Department of Computer Science
Advisers: Deepak Kumar, Manar Darwish
Talk: May 7 @ 10:30 in Hilles 110
Sentiment analysis is an emerging area of application fueled by the increase of public participation in online social media. Much work has been done on sentiment analysis in English while less work has been done on other languages like Mandarin and Arabic. Arabic is spoken by hundreds of millions of people in over twenty countries. Modern Standard Arabic (MSA) is used online mostly by newspapers and other official sources. However, social media and blogs used by individuals are typically in Dialect Arabic (DA). My Senior Thesis work has been focused on exploring ways to increase the accuracy of automated sentiment analysis in Egyptian Arabic through using the specific features of Arabic.

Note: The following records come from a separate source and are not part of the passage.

Relaxed point defects in GaAlN2 (P-4m2)

Each is one defect in a periodic cell, named by the atoms that it adds and removes. Nearby atoms may have rearranged, and its site needn't be the most stable one. Unless it was free, the lattice is the bulk crystal's, which may come from another functional.

F in place of one N atom (Al18FGa18N35, charge +2), loosely relaxed in r2SCAN:
72
Lattice="-3.1385 -3.1385 8.8453 6.2771 -6.2771 4.4226 3.1385 9.4156 0" pbc="T T T"
N 3.142 4.694 1.154
N 3.139 7.837 1.154
Al 1.58 -1.585 2.207
Al 1.584 4.707 2.209
Al 4.717 4.703 2.205
Al 1.719 1.559 2.323
N 4.701 -3.149 3.257
N 1.564 -0.014 3.259
N 4.706 -0.007 3.256
N 1.565 3.134 3.258
N 4.709 3.131 3.257
N 1.57 6.27 3.256
N 4.712 6.271 3.259
Ga 6.279 -2.895 4.242
Ga 3.126 -3.136 4.419
Ga 0.005 -0.012 4.433
Ga 3.154 -0.012 4.434
Ga 6.278 0.03 4.407
Ga 0.006 3.134 4.429
Ga 3.158 3.135 4.429
Ga 6.263 3.123 4.418
Ga 3.141 6.277 4.409
N 3.151 -4.715 5.565
N 0 -1.576 5.574
N 3.14 -1.58 5.574
N 6.279 -1.577 5.58
N 0.011 1.562 5.566
N 3.142 1.564 5.57
N 6.28 1.567 5.576
N 3.148 4.708 5.562
F 6.279 -4.719 5.716
Al -1.567 -1.577 6.609
Al 1.569 -1.574 6.628
Al 4.698 -1.569 6.633
Al 1.577 1.558 6.626
Al 4.707 1.562 6.631
Al 7.838 1.555 6.632
Al 1.587 4.679 6.598
Al 4.697 4.7 6.629
Al 4.562 -4.718 6.747
N 4.717 -6.29 7.684
N -1.559 -3.144 7.678
N 1.568 -3.146 7.68
N 4.717 -3.144 7.683
N -1.56 -0.01 7.68
N 1.567 -0.008 7.681
N 4.71 -0.008 7.68
N 1.571 3.132 7.677
N 4.709 3.134 7.68
Ga 0.002 6.015 8.663
Ga 3.123 -6.294 8.849
Ga 0.014 -3.159 8.84
Ga 3.124 -3.138 8.846
Ga 0.02 -0.001 8.839
Ga 3.14 0.003 8.83
Ga 6.278 -0.007 8.831
Ga 0.007 3.089 8.826
Ga 3.138 3.125 8.834
N -0.006 -4.718 9.99
N 3.141 -4.715 9.995
N -0.008 -1.579 9.987
N 3.134 -1.571 9.985
N 6.28 -1.573 9.994
N 3.144 1.563 9.996
N 6.28 1.559 9.997
Al 1.556 -4.695 11.023
Al 4.726 -4.698 11.021
Al 1.583 -1.572 11.048
Al 4.697 -1.595 11.018
Al 4.709 1.561 11.032
N 4.707 -3.146 12.101
N 4.7 -0.007 12.101

F in place of one N atom (Al18FGa18N35), loosely relaxed in r2SCAN:
72
Lattice="-3.1385 -3.1385 8.8453 6.2771 -6.2771 4.4226 3.1385 9.4156 0" pbc="T T T"
N 3.141 4.734 1.117
N 3.139 7.972 1.105
Al 1.569 -1.553 2.176
Al 1.575 4.684 2.168
Al 4.706 4.706 2.173
Al 1.756 1.566 2.4
N 4.651 -3.137 3.183
N 4.714 3.143 3.25
N 1.567 6.265 3.215
N 4.701 6.275 3.223
N 1.626 -0.044 3.307
N 4.717 -0.005 3.253
N 1.623 3.176 3.304
Ga 6.274 -3.357 4.277
Ga 3.138 -3.152 4.383
Ga 6.293 -0.077 4.407
Ga 0.008 -0.02 4.414
Ga 0.009 3.147 4.415
Ga 6.294 3.106 4.397
Ga 3.185 3.152 4.445
Ga 3.137 6.266 4.376
Ga 3.184 -0.037 4.451
N 6.281 -1.712 5.527
N 0.018 -1.593 5.538
N 0.011 1.568 5.54
N 3.154 -4.725 5.573
N 3.152 -1.609 5.573
N 6.28 1.53 5.55
N 3.154 1.56 5.574
N 3.159 4.717 5.562
F 6.289 -4.728 6.511
Al -1.549 -1.58 6.584
Al 1.572 -1.585 6.608
Al 4.723 -1.615 6.609
Al 1.57 1.563 6.612
Al 4.723 1.553 6.619
Al 7.851 1.574 6.598
Al 1.575 4.701 6.599
Al 4.697 4.708 6.626
Al 4.54 -4.723 6.813
N -1.525 -3.152 7.611
N -1.522 0.003 7.603
N 4.662 -6.329 7.729
N 1.566 -3.142 7.676
N 4.669 -3.122 7.732
N 1.568 -0.014 7.655
N 4.718 -0.027 7.651
N 1.565 3.139 7.654
N 4.705 3.132 7.668
Ga -0.018 -3.135 8.813
Ga -0.007 0.019 8.809
Ga 3.139 -0.013 8.802
Ga 6.282 -0.011 8.813
Ga 3.125 3.144 8.815
Ga 0.004 3.203 8.821
Ga 3.1 -6.305 8.872
Ga 3.101 -3.126 8.864
N 3.121 1.562 9.944
N -0.007 -4.695 9.965
N 3.129 -4.709 9.991
N -0.009 -1.559 9.997
N 3.126 -1.564 9.982
N 6.279 -1.568 9.979
N 6.266 1.543 9.99
Al 1.553 -4.703 11.029
Al 4.718 -4.704 11.023
Al 4.703 -1.58 11.024
Al 4.674 1.553 11.011
Al 1.589 -1.566 11.051
N 4.657 -0.022 12.037
N 4.712 -3.142 12.085
Ga 3.136 -9.209 13.127

F in place of one N atom (Al18FGa18N35, charge +1, atomic moments summing to 0.6 μB), loosely relaxed in r2SCAN:
72
Lattice="-3.1385 -3.1385 8.8453 6.2771 -6.2771 4.4226 3.1385 9.4156 0" pbc="T T T"
N 3.14 4.718 1.138
N 3.139 7.906 1.121
Al 1.573 -1.568 2.19
Al 1.577 4.696 2.188
Al 4.711 4.707 2.19
Al 1.732 1.562 2.371
N 4.662 -3.133 3.209
N 1.568 6.267 3.236
N 4.703 6.275 3.242
N 1.593 -0.029 3.289
N 4.71 -0.003 3.251
N 4.709 3.139 3.252
N 1.592 3.155 3.285
Ga 6.277 -3.109 4.245
Ga 3.129 -3.144 4.402
Ga 0.008 -0.019 4.429
Ga 3.171 -0.026 4.443
Ga 6.283 -0.022 4.404
Ga 0.009 3.139 4.423
Ga 3.171 3.139 4.437
Ga 6.273 3.114 4.41
Ga 3.137 6.271 4.396
N 6.28 -1.644 5.542
N 3.159 -4.721 5.571
N 0.009 -1.586 5.56
N 3.147 -1.596 5.575
N 6.281 1.548 5.564
N 0.014 1.565 5.554
N 3.148 1.559 5.573
N 3.156 4.708 5.56
F 6.284 -4.721 6.134
Al -1.56 -1.579 6.602
Al 1.572 -1.58 6.62
Al 4.713 -1.592 6.619
Al 1.575 1.559 6.622
Al 4.715 1.556 6.626
Al 7.846 1.564 6.615
Al 1.584 4.684 6.596
Al 4.7 4.703 6.626
Al 4.555 -4.722 6.791
N -1.53 -3.157 7.635
N -1.526 0.006 7.631
N 4.692 -6.31 7.713
N 1.569 -3.145 7.679
N 4.696 -3.133 7.711
N 1.569 -0.013 7.671
N 4.715 -0.02 7.666
N 1.568 3.134 7.667
N 4.708 3.132 7.674
Ga -0.001 -3.141 8.827
Ga 0.009 0.014 8.826
Ga 3.141 -0.004 8.818
Ga 6.28 -0.01 8.824
Ga 0.004 3.148 8.823
Ga 3.132 3.135 8.825
Ga 3.111 -6.302 8.862
Ga 3.115 -3.131 8.854
N -0.01 -4.702 9.974
N 3.136 -4.711 9.992
N -0.015 -1.564 9.993
N 3.127 -1.569 9.982
N 6.281 -1.573 9.987
N 6.273 1.55 9.996
N 3.133 1.563 9.972
Al 1.552 -4.693 11.021
Al 4.723 -4.694 11.018
Al 1.582 -1.567 11.048
Al 4.698 -1.592 11.017
Al 4.693 1.557 11.026
N 4.709 -3.143 12.093
N 4.662 -0.023 12.06
Ga 6.276 -0.047 13.093
Relaxed structures: Sn2GeSi

Biaxial strain was applied to Sn2GeSi in the (0001) plane. Positive strain is tensile. Indices refer to the conventional cell of the ordered crystal (R3m). On the cubic axes of the simpler crystal in which Si and Ge aren't told apart, (0001) is of the type {111}. The atoms and the rest of the lattice relaxed, so that the only stress is the imposed one.

Sn2GeSi (R3m), relaxed in r2SCAN (VASP):
{"group": "R3m", "cell": {"a": 4.292, "c": 21.019}, "sites": [["Ge", "3a", 0, 0, 0.1251], ["Si", "3a", 0, 0, 0.6249], ["Sn", "3a", 0, 0, 0.2512], ["Sn", "3a", 0, 0, 0.7488]]}

Sn2GeSi (R3m), relaxed in LDA (VASP):
{"group": "R3m", "cell": {"a": 4.266, "c": 20.881}, "sites": [["Ge", "3a", 0, 0, 0.1251], ["Si", "3a", 0, 0, 0.6249], ["Sn", "3a", 0, 0, 0.2511], ["Sn", "3a", 0, 0, 0.749]]}

Sn2GeSi (R3m), -3% biaxial strain in the (0001) plane, relaxed in r2SCAN (VASP):
{"group": "R3m", "cell": {"a": 4.163, "c": 21.303}, "sites": [["Ge", "3a", 0, 0, 0.8738], ["Si", "3a", 0, 0, 0.3741], ["Sn", "3a", 0, 0, 0.2523], ["Sn", "3a", 0, 0, 0.7499]]}

Sn2GeSi (R3m), -3% biaxial strain in the (0001) plane, relaxed in PBEsol (Quantum ESPRESSO):
{"group": "R3m", "cell": {"a": 4.15, "c": 21.289}, "sites": [["Ge", "3a", 0, 0, 0.1264], ["Si", "3a", 0, 0, 0.626], ["Sn", "3a", 0, 0, 0.2501], ["Sn", "3a", 0, 0, 0.7475]]}

Sn2GeSi (R3m), -3% biaxial strain in the (0001) plane, relaxed in LDA (VASP):
{"group": "R3m", "cell": {"a": 4.138, "c": 21.235}, "sites": [["Ge", "3a", 0, 0, 0.1264], ["Si", "3a", 0, 0, 0.6261], ["Sn", "3a", 0, 0, 0.2499], ["Sn", "3a", 0, 0, 0.7476]]}

Sn2GeSi (R3m), -1.5% biaxial strain in the (0001) plane, relaxed in r2SCAN (VASP):
{"group": "R3m", "cell": {"a": 4.227, "c": 21.155}, "sites": [["Ge", "3a", 0, 0, 0.8743], ["Si", "3a", 0, 0, 0.3747], ["Sn", "3a", 0, 0, 0.2517], ["Sn", "3a", 0, 0, 0.7493]]}

Sn2GeSi (R3m), -1.5% biaxial strain in the (0001) plane, relaxed in PBEsol (Quantum ESPRESSO):
{"group": "R3m", "cell": {"a": 4.214, "c": 21.105}, "sites": [["Ge", "3a", 0, 0, 0.8743], ["Si", "3a", 0, 0, 0.3746], ["Sn", "3a", 0, 0, 0.2518], ["Sn", "3a", 0, 0, 0.7493]]}

Sn2GeSi (R3m), -1.5% biaxial strain in the (0001) plane, relaxed in LDA (VASP):
{"group": "R3m", "cell": {"a": 4.202, "c": 21.048}, "sites": [["Ge", "3a", 0, 0, 0.1257], ["Si", "3a", 0, 0, 0.6254], ["Sn", "3a", 0, 0, 0.2505], ["Sn", "3a", 0, 0, 0.7484]]}

Sn2GeSi (R3m), +1.5% biaxial strain in the (0001) plane, relaxed in r2SCAN (VASP):
{"group": "R3m", "cell": {"a": 4.356, "c": 20.886}, "sites": [["Ge", "3a", 0, 0, 0.1245], ["Si", "3a", 0, 0, 0.6244], ["Sn", "3a", 0, 0, 0.2517], ["Sn", "3a", 0, 0, 0.7494]]}

Sn2GeSi (R3m), +1.5% biaxial strain in the (0001) plane, relaxed in PBEsol (Quantum ESPRESSO):
{"group": "R3m", "cell": {"a": 4.343, "c": 20.792}, "sites": [["Ge", "3a", 0, 0, 0.8755], ["Si", "3a", 0, 0, 0.3757], ["Sn", "3a", 0, 0, 0.2506], ["Sn", "3a", 0, 0, 0.7482]]}

Sn2GeSi (R3m), +1.5% biaxial strain in the (0001) plane, relaxed in LDA (VASP):
{"group": "R3m", "cell": {"a": 4.33, "c": 20.72}, "sites": [["Ge", "3a", 0, 0, 0.1245], ["Si", "3a", 0, 0, 0.6243], ["Sn", "3a", 0, 0, 0.2517], ["Sn", "3a", 0, 0, 0.7496]]}

Sn2GeSi (R3m), +3% biaxial strain in the (0001) plane, relaxed in r2SCAN (VASP):
{"group": "R3m", "cell": {"a": 4.42, "c": 20.765}, "sites": [["Ge", "3a", 0, 0, 0.876], ["Si", "3a", 0, 0, 0.376], ["Sn", "3a", 0, 0, 0.2502], ["Sn", "3a", 0, 0, 0.7479]]}

Sn2GeSi (R3m), +3% biaxial strain in the (0001) plane, relaxed in PBEsol (Quantum ESPRESSO):
{"group": "R3m", "cell": {"a": 4.407, "c": 20.624}, "sites": [["Ge", "3a", 0, 0, 0.8762], ["Si", "3a", 0, 0, 0.3763], ["Sn", "3a", 0, 0, 0.25], ["Sn", "3a", 0, 0, 0.7476]]}

Sn2GeSi (R3m), +3% biaxial strain in the (0001) plane, relaxed in LDA (VASP):
{"group": "R3m", "cell": {"a": 4.394, "c": 20.544}, "sites": [["Ge", "3a", 0, 0, 0.1238], ["Si", "3a", 0, 0, 0.6237], ["Sn", "3a", 0, 0, 0.2524], ["Sn", "3a", 0, 0, 0.7502]]}

Sn2GeSi (R3m), +3% biaxial strain in the (0001) plane, other dimensions held, relaxed in r2SCAN (VASP):
{"group": "R3m", "cell": {"a": 4.42, "c": 21.018}, "sites": [["Ge", "3a", 0, 0, 0.8757], ["Si", "3a", 0, 0, 0.3757], ["Sn", "3a", 0, 0, 0.2505], ["Sn", "3a", 0, 0, 0.7482]]}

Sn2GeSi (R3m), +3% biaxial strain in the (0001) plane, other dimensions held, relaxed in PBEsol (Quantum ESPRESSO):
{"group": "R3m", "cell": {"a": 4.407, "c": 20.947}, "sites": [["Ge", "3a", 0, 0, 0.8757], ["Si", "3a", 0, 0, 0.3758], ["Sn", "3a", 0, 0, 0.2505], ["Sn", "3a", 0, 0, 0.748]]}

Sn2GeSi (R3m), +3% biaxial strain in the (0001) plane, other dimensions held, relaxed in LDA (VASP):
{"group": "R3m", "cell": {"a": 4.394, "c": 20.881}, "sites": [["Ge", "3a", 0, 0, 0.1243], ["Si", "3a", 0, 0, 0.6242], ["Sn", "3a", 0, 0, 0.2518], ["Sn", "3a", 0, 0, 0.7497]]}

I found that the baseline algorithm makes the most mistakes in classifying tweets that carry a sentiment as neutral tweets. Using Minimum Edit Distance (MED) and ISRI Arabic stemmer, I was able to decrease the error of the baseline algorithm by 31% without having to add any new entries to the lexicon. My approach has allowed me to not only get over the challenge of different morphological forms but also misspelling and informal writing. While I cannot empirically compare it to results by other authors as I am using a different data set, my approach reaches an accuracy of 78% which has an improvement of 14.7% over the baseline.